MANILA: Iron ore futures in top steel producer China dropped on Friday to be on track for a second consecutive weekly loss, with the benchmark Dalian price hovering near its lowest in seven months on fears of further steel production curbs.
The most-traded January iron ore on the Dalian Commodity Exchange fell 1.7% to 722 yuan ($112) a tonne. It touched 717.50 yuan a tonne on Thursday, the weakest since Feb. 4.
October iron ore on the Singapore Exchange shed 0.7% to $128.70 a tonne by 0330 GMT.
Spot iron ore tumbled to a nine-month low of $131.50 a tonne on Thursday, SteelHome consultancy data showed.
"Iron ore prices have had a volatile couple of months but as August closed, it was clear there had been a quantum shift in the market leading us to revise down our year-end forecast from $175/tonne to $125/tonne," said Westpac senior economist Justin Smirk.
China has vowed to limit crude steel output this year at no higher than its 2020 production to curb industrial pollution. But news of possible further restrictions rattled the market.
In Jiangsu, China's second-largest steel-producing province, a campaign to monitor energy consumption among industrial enterprises including steelmakers raised fears of further disruption in blast furnace operations, Mysteel consultancy reported.

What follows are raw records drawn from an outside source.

Relaxed structures: AuInTe2

Films of AuInTe2 with (11-20) faces were cut to different thicknesses. Each has the bulk's composition, and bare surfaces. Indices refer to the conventional cell of the ordered crystal (R3m). The in-plane lattice was held at the bulk's, and all atoms relaxed.

The (11-20) surface of AuInTe2 (R3m), 4.6 Å film, relaxed in PBE (GPAW):
8
Lattice="7.934 -0.0078 0 -2.6863 7.5431 0 0 0 15.3135" pbc="T T F"
Te 6.516 1.429 5.972
Te 1.202 4.678 6.621
In 1.927 7.301 7.24
Au 6.13 3.542 7.503
Au 4.787 7.313 7.81
In 3.27 3.53 8.073
Te 2.545 0.907 8.693
Te 5.172 5.201 9.342

The (11-20) surface of AuInTe2 (R3m), 6.9 Å film, relaxed in PBE (GPAW):
12
Lattice="7.934 -0.0078 0 -2.6863 7.5431 0 0 0 17.6271" pbc="T T F"
Te 6.633 1.034 6.15
Te 1.301 4.586 6.447
Au -1.154 3.529 7.142
In 1.674 7.296 7.054
Au 6.731 0.635 8.814
Te 2.37 0.919 8.814
In 2.807 3.838 8.814
Te 5.326 5.043 8.814
Au -1.154 3.529 10.485
In 1.674 7.296 10.573
Te 1.301 4.586 11.18
Te 6.633 1.034 11.477

The (11-20) surface of AuInTe2 (R3m), 9.3 Å film, relaxed in PBE (GPAW):
16
Lattice="7.934 -0.0078 0 -2.6863 7.5431 0 0 0 19.9406" pbc="T T F"
Te 6.555 1.362 5.887
Te 1.215 4.678 6.551
In 1.881 7.368 7.099
Au 6.618 3.612 7.302
Au 4.714 7.147 7.693
Te 2.522 0.905 8.787
In 2.759 3.823 8.76
Te 5.284 5.007 9.13
Te 6.627 1.235 10.811
In 4.102 0.052 11.181
Te 1.179 4.677 11.153
Au 6.057 3.375 12.248
Au 5.275 7.383 12.638
In 3.225 3.597 12.842
Te 2.558 0.906 13.389
Te 5.212 5.133 14.054

Relaxed point defects in Be2GaLiSe4 (I-4)

Each is one defect in a periodic cell, named by the atoms that it adds and removes. Nearby atoms may have rearranged, and its site needn't be the most stable one. Unless it was free, the lattice is the bulk crystal's, which may come from another functional.

One Ga vacancy (Be16Ga7Li8Se32, net moment 1 μB), relaxed in r2SCAN:
63
Lattice="-10.856 0 0 0 -10.856 0 16.284 16.284 10.7148" pbc="T T T"
Ga -8.172 -2.715 0.005
Ga -2.726 -2.699 0.053
Se -1.272 -6.793 1.295
Se -4.264 -4.062 1.347
Se 1.184 -4.079 1.341
Se -6.662 -1.342 1.302
Se 1.229 1.351 1.295
Se -6.622 -6.816 1.368
Se -1.197 -1.352 1.386
Se -4.184 1.328 1.361
Be 0.263 2.969 2.301
Be -5.494 -2.712 2.64
Li -2.767 -5.454 2.722
Li 2.647 -5.498 2.732
Be 0.067 -2.692 2.747
Li 2.642 -0.072 2.747
Be -5.399 2.675 2.689
Li -2.578 0.085 2.879
Se 4.105 -3.982 3.988
Se -1.399 -3.888 4.002
Se -4.177 -1.472 3.955
Se 4.062 1.494 3.977
Se 1.357 -1.573 4.066
Se -4.004 3.767 4.068
Se 1.172 3.79 4.057
Se -1.283 0.871 4.987
Be 2.662 -2.772 5.275
Be -2.82 -2.651 5.27
Ga 5.494 5.393 5.309
Ga 5.322 -0.031 5.379
Be 2.751 2.664 5.356
Ga -0.129 5.427 5.361
Be 8.056 2.476 5.596
Se 9.14 -1.01 6.449
Se 3.9 4.12 6.639
Se 9.282 4.061 6.745
Se 1.454 6.72 6.662
Se 6.949 6.801 6.674
Se 3.863 9.447 6.7
Se 1.634 1.423 6.77
Se 6.655 1.359 6.875
Li 10.834 8.36 7.746
Li 10.819 2.661 8.011
Be 2.664 5.406 7.997
Be 8.143 5.467 8.034
Li 5.404 8.119 8.015
Be 2.723 10.849 8.019
Be 7.979 10.904 8.067
Li 5.271 2.838 8.152
Se 4.02 6.606 9.335
Se 9.551 6.707 9.278
Se 12.184 9.664 9.344
Se 12.219 4.191 9.358
Se 6.797 4.272 9.382
Se 6.77 9.607 9.389
Se 9.421 12.04 9.365
Se 4.025 12.059 9.418
Ga 13.507 8.104 10.646
Be 10.87 5.428 10.681
Be 16.235 5.417 10.699
Ga 8.207 8.135 10.677
Be 5.422 10.877 10.704
Be 10.82 10.858 10.709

Iron ore's slump strikingly differs from the surge in metallurgical or coking coal, another steelmaking input, and its processed form - coke - which hit a record high this week on supply worries.
Dalian coking coal fell 0.6% but was up nearly 13% this week. Coke slumped 1.7% after a 20% jump in a nine-session rally.
"With the market closed to Australian coal, China has to source met coal from other producers and pay a massive premium to do so," Smirk said.
Rebar on the Shanghai Futures Exchange rose 1.6%, while hot-rolled coil advanced 0.7%. Stainless steel gained 1.2%.